We lost 8% of equity value on day one because the peg was wrong.

Working capital adjustments are often underestimated in mid-market deals, often quietly shifting purchase consideration, and resulting in value leakage.

Why Working Capital Matters in M&A  

Working capital represents the funds required to continue operating the business as a going concern. It typically comprises items such as trade receivables, inventories, and trade payables. In M&A transactions, adjustments are made at completion to ensure a normal level of working capital is delivered. As a result, a poorly defined working capital peg may result in a purchase consideration creep.

 

The Trap: Seasonality and Working Capital Peg

Working capital pegs are typically calculated using historical averages.
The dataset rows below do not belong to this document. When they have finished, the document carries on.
Task: estimate the ML-DD-r2SCANH with spin-orbit coupling result for Li4O5Te [P-1].
Answer: estimated bandgap 6.73 eV

Task: estimate the ML-HSE06 result for Ti3CBaS [P-3m1].
Answer: estimated bandgap 0.00 eV

Task: estimate the ML-DD-r2SCANH result for Ca3Al2Ga4O12 [P4122].
Answer: estimated bandgap 6.78 eV

Q: What does ML-HSE06 give for Hf2Ni3Sn3Au [P2/m]?
A: The estimated bandgap is 0.00 eV.

Task: estimate the ML-HSE06 result for Al6HfO20W3 [P2_1/c].
Answer: estimated bandgap 3.86 eV

Task: estimate the ML-HSE06 result for Ni2SiTi [P-1].
Answer: estimated bandgap 0.00 eV

Task: estimate the ML-HSE06 result for KNaBaSiS4 [P21212].
Answer: estimated bandgap 3.97 eV

Q: What does ML-HSE06 give for GdGeNaO6Sn [P2_1]?
A: The estimated bandgap is 4.31 eV.

Task: estimate the ML-DD-RSH-CAM with spin-orbit coupling result for HfInO6Ta [Pnnm].
Answer: estimated bandgap 5.83 eV

Q: What does ML-HSE06+D3 give for TaW12NbF28 [Pm]?
A: The estimated bandgap is 1.71 eV.

Q: What does ML-HSE06 give for BeCdS2 [Pnma]?
A: The estimated bandgap is 3.24 eV.

Q: What does ML-HSE06 give for La6P3OS2 [C2/m]?
A: The estimated bandgap is 0.00 eV.

Q: What does ML-HSE06 give for CaLa3HgMnO8 [Amm2]?
A: The estimated bandgap is 2.63 eV.

Q: What does ML-GW (G0W0 from r2SCAN) give for Ge2S6SnSr [C2/c]?
A: The estimated bandgap is 2.57 eV.

Q: What does ML-DD-r2SCANH give for As2Ca4Te [Fd-3m]?
A: The estimated bandgap is 2.81 eV.

Q: What does ML-HSE06 give for Tl2Ba3O6 [I4/mmm]?
A: The estimated bandgap is 0.85 eV.

Q: What does ML-HSE06 give for Sc4SeTe3 [Pm-3m]?
A: The estimated bandgap is 0.00 eV.

Q: What does ML-HSE06 give for Be4H2O9Si2 [Cm]?
A: The estimated bandgap is 7.60 eV.

Task: estimate the ML-HSE06 result for BBaGaO4 [P2_1/c].
Answer: estimated bandgap 5.72 eV

Q: What does ML-G0W0 with spin-orbit coupling give for CdMg2O3 [P63mc]?
A: The estimated bandgap is 3.43 eV.

Task: estimate the ML-HSE06 result for In4LaY [Pmma].
Answer: estimated bandgap 0.00 eV

Q: What does ML-HSE06 with spin-orbit coupling give for As2BiSr [C2/m]?
A: The estimated bandgap is 0.00 eV.

Task: estimate the ML-HSE06 result for As3Cr2Mn3 [Cmce].
Answer: estimated bandgap 0.00 eV

Task: estimate the ML-GW (G0W0 from r2SCAN) result for Ba2O13P4 [C2/m].
Answer: estimated bandgap 7.96 eV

However, seasonality can affect the appropriateness of these pegs and may result in unusual spikes in working capital. For example, a business that experiences high sales during the holiday season may have higher working capital requirements during that period. A buyer could overpay for a business if the working capital peg was set based on a trailing 12-month average, that ignores seasonal inventory spikes. Similarly, growing businesses pose a risk if the peg is incorrectly set, as rapid growth can lead to increased working capital needs that are not accurately reflected in historical averages.

 

Common Mistakes

Common mistakes buyers make include blind reliance on a 12-month trailing average. Setting the working capital peg is not a mathematical exercise, it is a delicate balance to consider what is required to operate the business as a going concern, taking into consideration factors such as growth trajectories and carve-out adjustments. Buyers often fail to account for these factors, leading to inaccurate working capital pegs and potential financial losses.

 

Getting it right

  • Consider seasonality in monthly working capital trend analysis: Analysing monthly trends can help identify seasonal patterns and adjust the working capital peg accordingly.
     
  • Normalise for growth and carve-outs: Adjusting for growth and carve-out impacts ensures that the working capital peg reflects the current state of the business.
     
  • Sensitise working capital to assess the impact of changes to components of working capital: Understanding how changes in components such as trade receivables, inventories, and trade payables affect working capital can help in setting a more accurate peg.
     
  • Appropriately define normalised working capital in transaction documents, including specific policies surrounding working capital items: Clearly defining what constitutes normalised working capital and including specific policies in transaction documents can prevent misunderstandings and disputes.
     
  • Negotiate transitionary arrangements to consider working capital arrangements: Transitionary arrangements can help manage working capital during the transition period, ensuring that the business continues to operate smoothly.

 

Appropriately determining your working capital peg protects a buyer from unwanted purchase consideration creep and value leakage. It isn’t just a number, it’s real money. Avoid a scenario where the statement at the top applies to you, whatever that number may be. By carefully considering factors such as seasonality, growth, and carve-outs, and by clearly defining working capital policies in transaction documents, buyers can protect themselves from financial losses and ensure a successful transaction.